The toll of Israel’s war on Gaza has been staggering. Some 30,000 Palestinians have been killed according to the Gaza Health Ministry. “I think Israel is committing genocide. It's committing a domicide, which is a total destruction of a city. It's committing culturicide — they have destroyed the intelligentsia and the professional classes. They have bombed all universities, they devastated schools, all the National Archives, archaeological sites, museums — it's all gone.


“The extermination in Gaza is being done with American weapons with our taxpayers money.”


Hisham returned to Brown as 17 students were participating in a hunger strike to pressure the university to divest from companies “associated with human rights abuses in Palestine.”  

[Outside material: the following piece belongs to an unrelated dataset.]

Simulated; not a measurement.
{"step": "CH3NH* → CH2NH* + H*", "face": "θ-CuAl₂(001)", "about": "Part of a network of reactions for the thermal atomic layer deposition of CuAl2 on itself. The slab was cut from the crystal at rev-vdW-DF2's lattice (a = 6.044, c = 4.870 Å), and is 7.1 Å thick, with its lowest 55% of atoms held and Al outermost. In rev-vdW-DF2 it had the lowest surface energy of 29 endings of 9 low-index faces that aren't polar, each in its smallest cell, at chemical potentials midway between those of the film's equilibria with its two neighbouring solids. In rev-vdW-DF2's tests of this slab with Cl, CO and an adatom, a finer k-mesh than the energies' moved an energy of adsorption by up to 0.07 eV (5.8%), a wider cell (where the site was the same) by 0.02 eV (1.8%), and more held layers by 0.10 eV (8.0%), where the percentages are of those energies' mean size. The film is taken to be this form of the crystal, though it may grow in another, or be amorphous.", "method": "Plane-wave PAW DFT in our DFT code. rev-vdW-DF2 made the structures and vibrations, from starts that learned potentials proposed, and r²SCAN+rVV10, optB88-vdW and RPBE are single points on those structures. optB88-vdW is close kin to rev-vdW-DF2, so their agreement shows little, and RPBE has no dispersion, so it binds large fragments too weakly. A star marks what is adsorbed. Each fragment is alone in its cell on a clean face, where a film that grows is crowded and rough. Energies are electronic, with no zero-point energy unless they say so. The slab is Al64Cu24, with its lowest 48 atoms held, in a cell of 1.46 nm² by 25 Å, with a dipole correction. Its k-mesh is 3×3 for structures and 3×3 for energies, which are extrapolated from a Gaussian smearing of 0.2 eV. Each energy had a search for lower electronic states. rev-vdW-DF2's also tested for a magnet, and the other methods have spin only where it found one. Reactants and products are each at their lowest found, and apart, from runs that aren't among those timed here. Atoms count as bonded within 1.22 times the sum of their covalent radii plus 0.1 Å, and hollows of different stacking aren't told apart.", "search": "The learned potential PET-MAD began 18 scans and 40 guesses with the bonds half made, and refined the lowest, which it also tried at 24 other places. Another learned potential climbed from 32 copies of the lowest tops. DFT tried 3 of the lowest paths, and a lower one may exist. Moves between sites and conformers are taken to be faster than the step. One calculator jumped between all these structures, which is the likely cause of any warning on its trajectory's energy.", "known_errors": ["Against 15 barriers of small molecules on Ru, Rh, Ir and NiAl, derived from measurements (three are those of functionals that match molecular beams, one of them RPBE), the mean absolute error was 0.41 eV (46% of the mean size) in rev-vdW-DF2, 0.50 (55%) in r²SCAN+rVV10, 0.35 (39%) in optB88-vdW and 0.16 (18%) in RPBE. On average rev-vdW-DF2 put the 7 from the gas 0.56 eV (77%) too low, the 5 splittings on the surface 0.29 eV (31%) too low and the 3 recombinations 0.28 eV (22%) too high. In rev-vdW-DF2, 29 differences between them of over 0.2 eV (0.87 on average) were 58% off, and 86% had the right sign. So rev-vdW-DF2 missed our pass mark (0.2 eV and 25%, with differences under 50% off and 85% right in sign). RPBE met it. Trends between faces are barely tested. No measured case had a halogen, a precursor or a large ligand, or was on Mo or a silicide.", "A random 162 steps were searched again on PET-MAD alone, about three times as hard and from another seed. In rev-vdW-DF2 its top was over 0.1 eV lower (about 14% of a typical barrier) in 24, and that much higher in 11. Only 10 of the lower ones were converged saddles that lead to the products, and those were at most 0.5 eV lower.", "As a test of the program alone, VASP made r²SCAN+rVV10 single points on the same structures for 83 steps of smaller fragments without spin. Its barriers differed from our DFT code's by a mean 0.003 eV (0.5% of their mean size), and by at most 0.01."], "outcome": "The top is a saddle that was converged on DFT's forces, with a negative curvature along its mode. DFT relaxations from its two sides gave the structures before and after it.", "top_above_the_reactants_eV": {"rev-vdW-DF2": 1.41, "r²SCAN+rVV10": 1.69, "optB88-vdW": 1.36, "RPBE": 1.35, "range": "0.34 eV, 23% of their mean size (0.33 eV without RPBE)"}, "reaction_energy_eV": {"rev-vdW-DF2": 0.04, "r²SCAN+rVV10": 0.14, "optB88-vdW": -0.05, "RPBE": 0.12, "range": "0.19 eV, of values near zero (0.19 eV without RPBE)", "signs": "differ"}, "rates": {"about": "By transition-state theory, at kT/h over the highest in free energy of the top and the two sides, with no tunnelling, diffusion or count of equivalent paths. Where two fragments meet, a constant is per site, and is to be multiplied by both coverages. The adsorbate's atoms vibrate harmonically on a rigid slab, with imaginary modes and those under 50 cm⁻¹ raised to that, which understates the entropy of what is loosely bound.", "°C": [200, 300, 400], "forward": {"rev-vdW-DF2_zero_point_change_to_the_top_eV": -0.16, "rev-vdW-DF2_prefactor_over_the_top_at_300_°C_per_s": "5.0e+12", "log10_rate_constant_per_s": {"rev-vdW-DF2": [-0.7, 1.7, 3.4], "r²SCAN+rVV10": [-3.7, -0.8, 1.3], "optB88-vdW": [-0.1, 2.2, 3.8], "RPBE": [-0.1, 2.2, 3.8], "range": [3.6, 3.0, 2.5], "range_without_RPBE": [3.6, 3.0, 2.5]}}, "backward": {"rev-vdW-DF2_zero_point_change_to_the_top_eV": -0.01, "rev-vdW-DF2_prefactor_over_the_top_at_300_°C_per_s": "2.7e+13", "log10_rate_constant_per_s": {"rev-vdW-DF2": [-1.1, 1.5, 3.3], "r²SCAN+rVV10": [-3.1, -0.2, 1.9], "optB88-vdW": [-1.5, 1.1, 3.0], "RPBE": [0.3, 2.7, 4.3], "range": [3.4, 2.9, 2.4], "range_without_RPBE": [2.0, 1.7, 1.4]}}}, "in_rev-vdW-DF2": {"apart": {"CH3NH*": "N to 2 Al", "CH2NH*": "C to 1 Al; N to 2 Al", "H*": "H to 1 Al"}, "along_the_path": {"before": {"eV_against_the_top_on_the_structures_mesh": -0.75, "parting_C1–H4_Å": 1.1, "bonded": "N to 1 Al"}, "top": {"eV_against_the_top_on_the_structures_mesh": 0.0, "parting_C1–H4_Å": 2.05, "bonded": "H to 1 Al; N to 1 Al"}, "after": {"eV_against_the_top_on_the_structures_mesh": -0.03, "parting_C1–H4_Å": 2.71, "bonded": "H to 1 Al; N to 1 Al"}}, "at_the_top": {"bonds_to_the_slab_Å": {"H4–Al(s)": [1.67], "N5–Al(s)": [1.95]}, "own_bonds_Å": {"C1–H2": 1.09, "C1–H3": 1.09, "C1–N5": 1.31, "N5–H6": 1.02}, "bader_charge_e": -0.93, "bader_charges_e": {"C1": 0.59, "H2": 0.06, "H3": 0.06, "H4": -0.63, "N5": -1.38, "H6": 0.37}, "work_function_eV": {"clean": 4.06, "with_it": 3.66}, "largest_move_of_a_slab_atom_Å": 0.46, "wavenumbers_cm-1": "123i 92 197 221 328 395 558 600 896 957 1054 1341 1350 1462 1524 3021 3125 3385", "structure_Å": "C1 0.00 0.00 2.82; H2 0.19 0.99 2.39; H3 0.33 -0.20 3.84; H4 1.83 -0.36 1.95; N5 -0.78 -0.82 2.17; H6 -0.97 -1.70 2.66; Al(s) 2.26 -0.11 0.36; Al(s) -0.80 -0.94 0.22"}}, "doubts": ["Some of these results are doubtful; see the notes after them."], "notes_on_the_results": {"doubts": ["The minimum just after the top is shallow, and lies 1.30 eV above the products apart. The way on from there wasn't followed, so the barrier may be too low."]}, "run_times": ["a search for a fragment's poses with the learned potential PET-MAD (94 atoms): 224 s on 16 vCPUs (AMD EPYC).", "a search for a step's saddles with the learned potential PET-MAD (94 atoms): 1,241 s on 16 vCPUs (AMD EPYC).", "rev-vdW-DF2 search for a saddle and its ends in our DFT code, with the learned potential PET-MAD choosing the steps, 2 runs (94 atoms): 385 to 1,347 s each on 16 vCPUs (AMD EPYC).", "rev-vdW-DF2 relaxation of a slab in our DFT code (88 atoms): 45 s on 16 vCPUs (AMD EPYC).", "rev-vdW-DF2 single point on a slab in our DFT code, with a search for lower electronic states, 3 runs (88 to 94 atoms): 29 to 269 s each on 16 vCPUs (AMD EPYC).", "r²SCAN+rVV10 single point on a slab in our DFT code, with a search for lower electronic states, 2 runs (88 to 94 atoms): 112 to 164 s each on 16 vCPUs (AMD EPYC).", "optB88-vdW single point on a slab in our DFT code, with a search for lower electronic states, 2 runs (88 to 94 atoms): 32 to 78 s each on 16 vCPUs (AMD EPYC).", "RPBE single point on a slab in our DFT code, with a search for lower electronic states, 2 runs (88 to 94 atoms): 34 to 38 s each on 16 vCPUs (AMD EPYC).", "searches for saddles and their ends with a learned potential, and not DFT (94 atoms): 24 s on one shared H100.", "rev-vdW-DF2 force constants of an adsorbate by finite differences in our DFT code (94 atoms): 980 s on 16 vCPUs (AMD EPYC)."]}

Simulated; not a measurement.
{"formula": "Ca8Al2Ge", "space_group": "Immm", "property": "magnetic ground state among collinear orders", "method": {"name": "r²SCAN", "program": "dft", "known_error": "On metals with no moment on V to Ni or in an f shell in our tests, it told rightly whether a magnet has a net moment or is an antiferromagnet in 4 of 7, gave moments to 7 of 18 that have no magnetic order, and made weak magnets' moments several times too large. Its competing phases and elements may have used any of our builds. Put on one zero, their energies agreed within 0.13 meV per atom in nine of ten, but about one magnetic run in fifty ended in another state."}, "notes": ["The moments are spins alone, and a site's is that within a sphere whose radius is about 0.4 of its atom's shortest bond.", "A label such as Ca1 counts that element's sites, in the structure's order.", "The polarisation is averaged over about 0.1 eV."], "caution": "Some of these results are doubtful; see the notes after them.", "structure": {"cell": {"a": 5.429, "b": 7.375, "c": 16.953}, "sites": [["Ca", "4g", 0, 0.2528, 0], ["Ca", "4i", 0, 0, 0.1971], ["Ca", "8l", 0, 0.2364, 0.3654], ["Al", "4j", 0.5, 0, 0.3185], ["Ge", "2b", 0, 0.5, 0.5]], "relaxed_in": "r²SCAN", "starting_structure": "a calculated one from the Alexandria database"}, "values": {"magnetic_order": "ferromagnetic", "kind_of_order_is_decided_in_this_method": false, "net_moment_μB_per_formula_unit": 1.51, "magnetisation_T": 0.052, "site_moments_μB": {"Ca1": 0.09, "Ca2": 0.09, "Ca3": 0.05, "Ge": -0.04}, "spin_polarisation_at_fermi_level_percent": 28, "list_of_orders": [{"order": "parallel spins", "energy_meV_per_magnetic_atom": 0}, {"order": "no moments", "energy_meV_per_magnetic_atom": 8.1}]}, "ground_state": {"method": "r²SCAN", "program": "dft", "energy_above_hull_meV_per_atom": 85}, "notes_on_the_results": {"notes": ["By their coarse meshes of k-points, the list's energies can be several meV off.", "The magnetic order is undecided, since a rougher run with opposed spins, which are slight within the atomic spheres, ended near or below parallel spins and wasn't followed up. The values are for the lowest of the other states. DFT often gives a metal weak moments that the real one lacks, so this one's may not be real.", "No state is clearly lower than this one, of those found from seven collinear starts. The list's distances and energies, per Ca, are from rougher runs with fewer k-points, on the structure relaxed from parallel spins. With the two compared states relaxed and with the full k-points, the best other state lies 8.3 meV per Ca higher. One rougher run, whose opposed spins are slight within the atomic spheres, ended 0.3 meV per Ca below parallel spins, and isn't counted among the other states. So parallel spins may lead by less or not at all."]}}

Price said that such protests are “an incredible boost, an incredible gift to the Palestinians. Seeing the Jewish groups who are against the war occupying Grand Central Station, that was incredibly moving. And I think so many Palestinians were touched by that. …[It] means that Palestinians feel like they are not being forgotten.”



Hisham "is going to be an amazing person in this world," said his mother. "I'm just really glad that he still is in this world because ultimately that's the gift that we never stop being thankful for, that he didn't die that night."